On 03.09.22 06:30, Nathan Bossart wrote:
> On Fri, Sep 02, 2022 at 10:06:54PM -0400, Tom Lane wrote:
>> I think the distance limit of 5 is too loose though. I see that
>> it accommodates examples like "passfile" for "password", which
>> seems great at first glance; but it also allows fundamentally
>> silly suggestions like "user" for "server" or "host" for "foo".
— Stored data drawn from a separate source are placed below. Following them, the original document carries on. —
Output of a DFT surrogate for possibly hypothetical materials (not simulated directly).

According to ML-DFT-r2SCAN, tetragonal AsCu2LiS4 [I-42m] has a mh of 0.89 m0.
At the ML-r²SCAN+rVV10 level, an Ir(001)/Mo-ended Mo3Si(110) (A15 type) stack (remark: this method failed a lab check) shows an interfacial cleavage energy of 5.74 J/m2.
At the ML-r²SCAN on a learned potential's paths level, In hopping between interstitial positions in rhombohedral ordered AlInTe1.5Se1.5 [R-3c] (ion charge: 3, path: the easiest) shows a diffusion barrier of 0.75 eV.
At the ML-DFT-r2SCAN level, monoclinic LaO6RuSr2 [P21] shows an E_f of -2.66 eV/atom.
According to ML-DFT-r2SCAN, tetragonal dimolybdenum carbide (Mo2C) [I41/amd] has an elastic shear modulus of 137 GPa.
At the ML-r²SCAN+U level, triclinic GaInO6Sr3 [P-1] (at 300 K) shows a κL (isotopically pure) of 3.9 W/(m K).
According to ML-DFT-r2SCAN, monoclinic MgZr2Ni6H15C2 [C2/m] has a predicted bandgap energy of 0.00 eV.
According to ML-r²SCAN with HSE06 band edges, the InGaAs2(001)–TaCr2 interface (remark: this method failed a lab check) has an n-type SBH of -0.01 eV.
At the ML-HSE06+SOC level, GaSb0.8125As0.1875/Hg0.4375Zn0.5Mg0.0625Se0.8125Te0.1875, strained to InP (001) (remark: this method failed a lab check) shows a valence band discontinuity ΔEv (positive if higher in GaAs0.1875Sb0.8125) of 0.95 eV.
At the ML model of a learned potential level, glassy Si0.85La0.15O1.11N0.55 shows a density of 3.26 g cm⁻³.
According to ML-DFT-r2SCAN, orthorhombic Al3MgSc3 [Cmcm] has an E_f of -0.34 eV/atom.
At the ML-DFT-r2SCAN level, ScLa5Cd3 [P63/mcm] shows a predicted bandgap energy of 0.00 eV.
amorphous Ag63Al27Fe10 oxide | ML-r2SCAN meta-GGA (remark: a learned potential made the glass) | dielectric constant κ (static) 13.8
non-crystalline Si₀.₄₈Hf₀.₂₇Sr₀.₂₅Ox | ML-r2SCAN meta-GGA (remark: a learned potential made the glass) | dielectric constant κ (static) 9.4
non-crystalline B₀.₄₆Te₀.₂₃Ba₀.₁₇In₀.₁₄ | ML-r2SCAN meta-GGA (remark: a learned potential made the glass) | dielectric constant κ (static) 17.3
amorphous Ge52Zn48 oxide | ML-r2SCAN meta-GGA (remark: a learned potential made the glass) | dielectric constant κ (static) 10.1
non-crystalline Si₀.₄₅Zr₀.₂₃Ga₀.₁₈W₀.₁₄Ox | ML-r2SCAN meta-GGA (remark: a learned potential made the glass) | dielectric constant κ (static) 7.9
non-crystalline silicon aluminum oxynitride (Si₀.₅₂Al₀.₄₈O₀.₆₈₇N₀.₇₁₅) | ML-r2SCAN meta-GGA (remark: a learned potential made the glass) | dielectric constant κ (static) 8.3
amorphous As30Ge22Te27Se21 | ML-r2SCAN meta-GGA (remark: a learned potential made the glass) | dielectric constant κ (static) 16.2
non-crystalline Se₀.₆₇As₀.₂₃Zn₀.₁ | ML-r2SCAN meta-GGA (remark: a learned potential made the glass) | dielectric constant κ (static) 11.3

Surrogate-model predictions for known or invented materials (not first-principles results).

With ML-r²SCAN, we obtain for Sm3Se2Cl5 [Pnma] a constant-volume specific heat capacity at 298 K of 0.299 J/g·K. Calculations on Ca12IrAu3 [Pmmm] with ML-r²SCAN yield a 650 nm reflectance of 66.6 %. With ML-r2SCAN+rVV10 and r2SCAN, we obtain for BaCa2Te3 [P-3m1] an intensity of the strongest IR band of 745 km/mol. Calculations on BaB3C2N [Pmma] with ML-r²SCAN yield a total DOS at the Fermi energy of 0.0425 per eV per atom.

>> We'd need something smarter than Levenshtein if we want to offer
>> "passfile" for "password" without looking stupid on a whole lot
>> of other cases --- those words seem close, but they are close
>> semantically not textually.
>
> Yeah, it's really only useful for simple misspellings, but IMO even that is
> rather handy.
>
> I noticed that the parse_relation.c stuff excludes matches where more than
> half the characters are different, so I added that here and lowered the
> distance limit to 4. This seems to prevent the silly suggestions (e.g.,
> "host" for "foo") while retaining the more believable ones (e.g.,
> "passfile" for "password"), at least for the small set of examples covered
> in the tests.
I think this code is compact enough and the hints it produces are
reasonable, so I think we could go with it.
I notice that for column misspellings, the hint is phrased "Perhaps you
meant X." whereas here we have "Did you mean X?". Let's make that uniform.